A portion of our recent IRS filing:
In the world of journalism these days, there is much talk of hyperlocal coverage, of online newspapers that can focus attention on a particular community with a range of tools, melding traditional reporting with blogs, video, message boards and more to provide a complete picture of what’s going on in a neighborhood. It’s a worthy idea, though awfully close to what daily newspapers have done in print for centuries. Perhaps the new venues will meet with success. What makes Youth Journalism International different, maybe unique, is its commitment to hyperglobal coverage, based on the idea that young people not only can, but must, reach across national borders to address each other, learn from each other and ultimately find ways with each other’s help to solve issues that threaten us all.
Youth Journalism International gave me a great opportunity to work with
people from all the countries. I think it is great that we can communicate in such a fast way and I think that debating with people who are not your friends and who may have different opinions is important. – Eugenia Durante, a 2009 Youth Journalism International student in Genoa, Italy.
[Four-year Youth Journalism International student] Edrees Kakar, who is now 22 and working for a bank in Kabul, Afghanistan, knows more than most of us how crucial it is that we pull together. The other day, a suicide bomber targeted the Indian embassy a few blocks away, killing at least 17 and shattering the windows in Kakar’s bank. He is, of course, only too aware that the next blast, or the one after that, or the one after that, could do more than shatter windows nearby.
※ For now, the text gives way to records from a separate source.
{"formula": "β-Si3N4", "sg": "P63/m", "case": "Bi_Si, net spin 0 μB at charge +1 and 1 μB at charge 0", "xc": "r²SCAN", "remark": "one charge is never the lowest (negative U); such values missed their lab check", "E_rel (q = +1, from the q = 0 geometry) [eV]": 0.77, "mean number of phonons emitted (Huang–Rhys factor) on relaxing in charge state +1 from the charge 0 geometry": 11, "effective mode energy in charge state +1, one-dimensional +1/0 configuration coordinate [meV]": 61, "E_rel (q = 0, from the q = +1 geometry) [eV]": 0.83, "mean number of phonons emitted (Huang–Rhys factor) on relaxing in charge state 0 from the charge +1 geometry": 12, "effective mode energy in charge state 0, one-dimensional +1/0 configuration coordinate [meV]": 60}
{"formula": "N_O defect in a-In-Zn-O (In/Zn = 2/1)", "case": "at an O site originally bonded to In at 2.05 Å, In at 2.10 Å, In at 2.20 Å, In at 2.34 Å", "xc": "r²SCAN", "remark": "a learned potential made the glass; not checked against measurements, and a related check on crystals missed; a single hole may be bound too weakly; one site in one model; in a larger cell the conduction band may take its electrons", "acceptor level (0/−) below Ec [eV]": -0.33, "acceptor level (0/−) above Ev [eV]": 1.16}
{"formula": "gas-phase dissociative electron attachment e⁻ + PhEt → C8H9⁻ (SMILES C[CH]c1ccccc1) + H", "case": "parent molecule: ethylbenzene", "xc": "ωB97M-V//ωB97X-D3(BJ)", "remark": "not checked against measurements", "thermodynamic threshold energy at 0 K [eV]": 2.95}
{"formula": "bond scission of adsorbed CHCN that gives CH* and CN* on the Si-terminated (111) surface of CoSi2", "xc": "harmonic transition-state theory on r2SCAN+rVV10//rev-vdW-DF2", "remark": "the same calculation in rev-vdW-DF2 missed its lab check on barriers", "log10 of the forward rate coefficient in s⁻¹ at 200 °C": -2.5, "log10 of the forward rate coefficient in s⁻¹ at 300 °C": 0.2, "log10 of the forward rate coefficient in s⁻¹ at 400 °C": 2.1, "lg(k_rev/s⁻¹) at 300 °C, site-normalised, unit coverages": 7.2}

{"formula": "Si2GeSn", "sg": "P3m1", "xc": "LDA", "density of electronic states g(E) within roughly 0.2 eV on either side of the Fermi level [states/eV per atom]": 0.187}
{"formula": "Fe-Pt-Pd-Ni compound Fe2PtPd3Ni2", "sg": "Pmm2", "xc": "PBEsol", "density of electronic states g(E) within roughly 0.2 eV on either side of the Fermi level [states/eV per atom]": 0.857, "spin polarization ratio near the Fermi energy [%]": -57.79, "largest atomic spin magnetic moment [μ_B]": 3.122}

He lives in a dangerous place. But he also lives in the hearts and minds of scores of young people in many lands who know his face, his words, his ideas and, ultimately, him. He means something to them in a way that the 17 people who died outside the Indian embassy did not. Kakar is one of us. And in the long run, Youth Journalism International aims to make everyone understand that all of us are one of us.
We’ve always been a public, educational charity. It’s just time – past time, really – to make it formal.